Your goal:
Output should begin at the line holding "(010) GePtZr surface" and end at the last line of the entries; print those lines verbatim and no others.

<<<<

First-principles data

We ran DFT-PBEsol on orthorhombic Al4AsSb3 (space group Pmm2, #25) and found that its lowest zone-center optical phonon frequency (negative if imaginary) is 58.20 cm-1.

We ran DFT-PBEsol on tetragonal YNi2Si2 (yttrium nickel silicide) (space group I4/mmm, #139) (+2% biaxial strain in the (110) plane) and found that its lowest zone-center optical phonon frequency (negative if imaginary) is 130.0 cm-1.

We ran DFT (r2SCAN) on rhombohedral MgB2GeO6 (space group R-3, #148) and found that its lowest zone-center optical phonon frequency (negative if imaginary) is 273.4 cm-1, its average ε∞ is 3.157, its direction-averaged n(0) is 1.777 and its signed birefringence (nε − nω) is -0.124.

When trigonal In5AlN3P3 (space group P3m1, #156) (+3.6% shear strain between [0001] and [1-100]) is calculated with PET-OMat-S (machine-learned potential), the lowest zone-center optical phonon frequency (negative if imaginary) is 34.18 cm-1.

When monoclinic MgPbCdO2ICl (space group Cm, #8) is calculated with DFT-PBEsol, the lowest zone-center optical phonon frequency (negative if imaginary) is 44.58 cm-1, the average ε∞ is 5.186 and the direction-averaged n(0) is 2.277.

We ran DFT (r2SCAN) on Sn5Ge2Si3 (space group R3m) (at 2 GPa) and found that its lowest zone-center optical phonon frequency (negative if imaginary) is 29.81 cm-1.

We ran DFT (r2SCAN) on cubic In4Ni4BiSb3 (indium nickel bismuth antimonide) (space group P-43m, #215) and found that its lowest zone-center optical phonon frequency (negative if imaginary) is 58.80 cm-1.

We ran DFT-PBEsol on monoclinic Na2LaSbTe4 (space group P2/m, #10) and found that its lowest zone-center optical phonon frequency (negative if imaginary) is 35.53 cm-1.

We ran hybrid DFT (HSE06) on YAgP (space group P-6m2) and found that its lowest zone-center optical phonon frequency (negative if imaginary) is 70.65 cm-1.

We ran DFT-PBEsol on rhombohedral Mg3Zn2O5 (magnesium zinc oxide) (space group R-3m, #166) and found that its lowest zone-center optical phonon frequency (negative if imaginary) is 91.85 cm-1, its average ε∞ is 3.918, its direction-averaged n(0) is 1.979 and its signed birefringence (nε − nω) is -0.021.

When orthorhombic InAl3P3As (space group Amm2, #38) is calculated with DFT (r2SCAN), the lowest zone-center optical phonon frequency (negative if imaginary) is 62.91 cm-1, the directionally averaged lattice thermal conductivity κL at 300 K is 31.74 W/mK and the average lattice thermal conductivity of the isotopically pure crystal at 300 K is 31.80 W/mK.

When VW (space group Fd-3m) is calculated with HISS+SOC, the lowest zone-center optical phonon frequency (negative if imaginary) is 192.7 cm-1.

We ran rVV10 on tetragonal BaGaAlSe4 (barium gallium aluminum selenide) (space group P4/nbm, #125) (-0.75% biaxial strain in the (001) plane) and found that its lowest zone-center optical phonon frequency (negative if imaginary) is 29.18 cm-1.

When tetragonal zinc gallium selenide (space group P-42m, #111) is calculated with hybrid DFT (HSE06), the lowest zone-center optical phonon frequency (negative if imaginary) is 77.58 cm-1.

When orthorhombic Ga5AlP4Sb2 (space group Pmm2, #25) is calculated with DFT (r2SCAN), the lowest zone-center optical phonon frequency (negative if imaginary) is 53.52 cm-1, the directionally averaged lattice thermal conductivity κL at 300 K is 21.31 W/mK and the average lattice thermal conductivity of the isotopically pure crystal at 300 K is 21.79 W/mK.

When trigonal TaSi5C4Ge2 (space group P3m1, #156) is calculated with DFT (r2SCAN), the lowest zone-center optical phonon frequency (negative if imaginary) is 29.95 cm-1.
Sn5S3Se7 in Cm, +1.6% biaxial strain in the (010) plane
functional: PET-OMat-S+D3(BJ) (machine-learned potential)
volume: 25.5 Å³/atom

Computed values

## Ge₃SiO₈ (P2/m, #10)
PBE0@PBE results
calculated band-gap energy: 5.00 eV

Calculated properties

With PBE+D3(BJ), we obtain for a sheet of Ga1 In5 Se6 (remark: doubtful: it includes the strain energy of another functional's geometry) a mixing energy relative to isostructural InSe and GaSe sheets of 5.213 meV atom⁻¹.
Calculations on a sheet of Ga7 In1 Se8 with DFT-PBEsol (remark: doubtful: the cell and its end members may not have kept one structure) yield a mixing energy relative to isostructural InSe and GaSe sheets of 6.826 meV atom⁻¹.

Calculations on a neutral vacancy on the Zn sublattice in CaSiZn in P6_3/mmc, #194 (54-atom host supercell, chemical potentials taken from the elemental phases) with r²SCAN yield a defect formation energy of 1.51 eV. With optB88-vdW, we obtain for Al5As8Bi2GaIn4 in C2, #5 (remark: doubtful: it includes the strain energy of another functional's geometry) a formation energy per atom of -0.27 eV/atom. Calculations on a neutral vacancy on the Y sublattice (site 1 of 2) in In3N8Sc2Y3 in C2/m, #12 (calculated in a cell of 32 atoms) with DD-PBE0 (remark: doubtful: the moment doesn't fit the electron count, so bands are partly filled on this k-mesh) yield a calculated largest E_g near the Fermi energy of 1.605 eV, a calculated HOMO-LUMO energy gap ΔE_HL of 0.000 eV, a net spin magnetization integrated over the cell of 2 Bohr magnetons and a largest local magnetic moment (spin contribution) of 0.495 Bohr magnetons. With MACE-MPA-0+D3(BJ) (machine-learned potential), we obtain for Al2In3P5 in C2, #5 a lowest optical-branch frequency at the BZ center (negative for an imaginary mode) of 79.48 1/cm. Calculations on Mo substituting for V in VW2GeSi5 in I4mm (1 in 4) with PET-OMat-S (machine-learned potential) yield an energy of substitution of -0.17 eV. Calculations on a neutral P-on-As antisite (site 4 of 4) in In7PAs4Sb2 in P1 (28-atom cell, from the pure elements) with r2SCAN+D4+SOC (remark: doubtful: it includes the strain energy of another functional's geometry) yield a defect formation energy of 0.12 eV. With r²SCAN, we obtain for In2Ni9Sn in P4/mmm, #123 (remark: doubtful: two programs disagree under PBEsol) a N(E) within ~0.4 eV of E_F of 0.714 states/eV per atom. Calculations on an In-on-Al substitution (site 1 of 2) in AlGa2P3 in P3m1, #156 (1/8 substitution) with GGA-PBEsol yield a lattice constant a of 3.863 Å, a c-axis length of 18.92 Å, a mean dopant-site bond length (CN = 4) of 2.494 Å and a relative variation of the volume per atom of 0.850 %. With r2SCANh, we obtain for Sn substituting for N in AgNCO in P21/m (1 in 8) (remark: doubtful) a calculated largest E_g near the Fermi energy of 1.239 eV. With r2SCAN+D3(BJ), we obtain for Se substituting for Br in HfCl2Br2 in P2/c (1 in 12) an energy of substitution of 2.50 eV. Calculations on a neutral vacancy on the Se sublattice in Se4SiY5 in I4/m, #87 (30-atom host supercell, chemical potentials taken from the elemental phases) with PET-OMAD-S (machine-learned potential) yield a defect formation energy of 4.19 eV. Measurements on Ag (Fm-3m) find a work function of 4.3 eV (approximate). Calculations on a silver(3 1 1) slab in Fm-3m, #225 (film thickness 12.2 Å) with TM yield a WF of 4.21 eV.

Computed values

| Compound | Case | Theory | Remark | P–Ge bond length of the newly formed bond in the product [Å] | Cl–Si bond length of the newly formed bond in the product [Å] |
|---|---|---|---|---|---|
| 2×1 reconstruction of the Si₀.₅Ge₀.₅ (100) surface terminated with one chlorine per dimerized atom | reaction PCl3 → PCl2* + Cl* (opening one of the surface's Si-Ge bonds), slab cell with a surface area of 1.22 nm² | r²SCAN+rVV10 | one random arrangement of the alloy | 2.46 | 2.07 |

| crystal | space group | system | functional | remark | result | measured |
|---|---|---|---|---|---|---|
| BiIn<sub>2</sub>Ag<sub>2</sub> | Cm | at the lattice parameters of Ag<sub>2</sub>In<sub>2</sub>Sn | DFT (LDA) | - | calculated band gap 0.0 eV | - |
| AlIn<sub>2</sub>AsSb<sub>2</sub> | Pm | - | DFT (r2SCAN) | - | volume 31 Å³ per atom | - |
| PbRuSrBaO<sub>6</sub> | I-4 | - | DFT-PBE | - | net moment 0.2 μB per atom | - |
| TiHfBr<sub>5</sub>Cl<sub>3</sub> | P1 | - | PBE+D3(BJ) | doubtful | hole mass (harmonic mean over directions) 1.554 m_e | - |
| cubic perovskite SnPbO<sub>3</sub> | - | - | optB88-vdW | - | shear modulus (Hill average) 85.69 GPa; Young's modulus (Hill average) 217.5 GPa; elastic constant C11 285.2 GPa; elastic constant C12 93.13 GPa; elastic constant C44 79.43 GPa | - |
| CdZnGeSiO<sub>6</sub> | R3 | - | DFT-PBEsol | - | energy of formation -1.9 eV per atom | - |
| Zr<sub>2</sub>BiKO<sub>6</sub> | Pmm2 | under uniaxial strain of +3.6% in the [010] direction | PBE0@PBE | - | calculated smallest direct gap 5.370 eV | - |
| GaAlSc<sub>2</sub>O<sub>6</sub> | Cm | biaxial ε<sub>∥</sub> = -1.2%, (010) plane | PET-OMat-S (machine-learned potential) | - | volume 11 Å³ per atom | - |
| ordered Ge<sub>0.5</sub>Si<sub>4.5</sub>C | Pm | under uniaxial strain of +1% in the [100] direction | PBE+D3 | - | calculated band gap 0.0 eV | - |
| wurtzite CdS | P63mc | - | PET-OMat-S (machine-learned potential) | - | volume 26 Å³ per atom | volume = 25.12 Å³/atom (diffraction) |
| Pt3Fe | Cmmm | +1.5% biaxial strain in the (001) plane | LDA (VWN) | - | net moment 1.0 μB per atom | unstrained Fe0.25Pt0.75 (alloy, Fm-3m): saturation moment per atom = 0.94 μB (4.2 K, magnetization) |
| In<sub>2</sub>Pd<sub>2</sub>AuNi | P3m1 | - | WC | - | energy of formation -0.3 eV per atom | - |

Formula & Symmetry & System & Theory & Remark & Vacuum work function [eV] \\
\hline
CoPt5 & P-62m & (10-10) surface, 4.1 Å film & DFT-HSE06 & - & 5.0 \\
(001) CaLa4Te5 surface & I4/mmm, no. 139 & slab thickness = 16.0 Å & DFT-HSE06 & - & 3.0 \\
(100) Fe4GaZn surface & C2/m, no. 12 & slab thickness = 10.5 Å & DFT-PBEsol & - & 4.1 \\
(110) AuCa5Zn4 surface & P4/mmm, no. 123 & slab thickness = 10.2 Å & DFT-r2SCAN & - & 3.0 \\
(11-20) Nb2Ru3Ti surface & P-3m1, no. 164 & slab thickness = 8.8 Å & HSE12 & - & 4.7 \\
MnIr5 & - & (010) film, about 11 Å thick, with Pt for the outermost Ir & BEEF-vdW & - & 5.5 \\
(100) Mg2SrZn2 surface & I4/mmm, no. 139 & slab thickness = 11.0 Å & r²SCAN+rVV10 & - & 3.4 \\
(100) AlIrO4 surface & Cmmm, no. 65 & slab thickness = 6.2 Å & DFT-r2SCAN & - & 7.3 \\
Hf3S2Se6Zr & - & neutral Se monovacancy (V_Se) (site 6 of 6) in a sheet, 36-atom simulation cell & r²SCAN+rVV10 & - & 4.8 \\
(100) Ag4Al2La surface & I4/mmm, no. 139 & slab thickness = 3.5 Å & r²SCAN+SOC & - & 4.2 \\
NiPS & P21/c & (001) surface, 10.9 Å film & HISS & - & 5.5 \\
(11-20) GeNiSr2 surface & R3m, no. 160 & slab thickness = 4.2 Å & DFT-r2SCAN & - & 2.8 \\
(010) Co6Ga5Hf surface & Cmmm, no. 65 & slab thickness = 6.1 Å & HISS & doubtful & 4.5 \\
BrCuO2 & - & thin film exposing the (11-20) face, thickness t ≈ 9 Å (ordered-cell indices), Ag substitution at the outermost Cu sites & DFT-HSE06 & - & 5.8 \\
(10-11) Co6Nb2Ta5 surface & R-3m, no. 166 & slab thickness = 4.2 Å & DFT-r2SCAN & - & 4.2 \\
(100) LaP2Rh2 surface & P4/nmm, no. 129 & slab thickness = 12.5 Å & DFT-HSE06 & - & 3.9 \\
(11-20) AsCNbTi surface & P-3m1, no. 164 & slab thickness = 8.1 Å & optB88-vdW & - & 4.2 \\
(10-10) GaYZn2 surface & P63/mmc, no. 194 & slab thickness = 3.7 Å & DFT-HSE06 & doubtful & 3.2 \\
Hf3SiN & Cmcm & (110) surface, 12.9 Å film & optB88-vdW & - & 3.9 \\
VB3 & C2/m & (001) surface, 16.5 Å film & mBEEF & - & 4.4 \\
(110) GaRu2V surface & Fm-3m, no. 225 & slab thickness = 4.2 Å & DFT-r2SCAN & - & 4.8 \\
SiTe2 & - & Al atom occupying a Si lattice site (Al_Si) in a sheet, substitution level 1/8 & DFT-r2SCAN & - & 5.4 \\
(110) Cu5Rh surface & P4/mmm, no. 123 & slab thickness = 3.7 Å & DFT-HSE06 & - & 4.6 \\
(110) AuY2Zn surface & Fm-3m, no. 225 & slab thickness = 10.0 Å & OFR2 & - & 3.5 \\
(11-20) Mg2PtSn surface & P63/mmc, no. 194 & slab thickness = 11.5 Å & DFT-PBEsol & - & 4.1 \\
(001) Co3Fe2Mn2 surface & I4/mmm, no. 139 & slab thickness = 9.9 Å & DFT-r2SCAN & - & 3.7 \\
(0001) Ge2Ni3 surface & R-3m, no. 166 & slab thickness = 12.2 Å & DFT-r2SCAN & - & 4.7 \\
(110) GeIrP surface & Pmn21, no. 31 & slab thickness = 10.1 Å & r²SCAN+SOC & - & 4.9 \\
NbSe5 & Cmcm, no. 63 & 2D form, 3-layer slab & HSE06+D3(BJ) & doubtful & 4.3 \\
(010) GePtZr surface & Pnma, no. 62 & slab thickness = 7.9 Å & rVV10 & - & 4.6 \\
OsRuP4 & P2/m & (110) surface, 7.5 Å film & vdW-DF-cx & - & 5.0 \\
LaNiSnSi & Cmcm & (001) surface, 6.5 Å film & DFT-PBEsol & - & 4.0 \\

>>>>

Answer space:
(010) GePtZr surface & Pnma, no. 62 & slab thickness = 7.9 Å & rVV10 & - & 4.6 \\
OsRuP4 & P2/m & (110) surface, 7.5 Å film & vdW-DF-cx & - & 5.0 \\
LaNiSnSi & Cmcm & (001) surface, 6.5 Å film & DFT-PBEsol & - & 4.0 \\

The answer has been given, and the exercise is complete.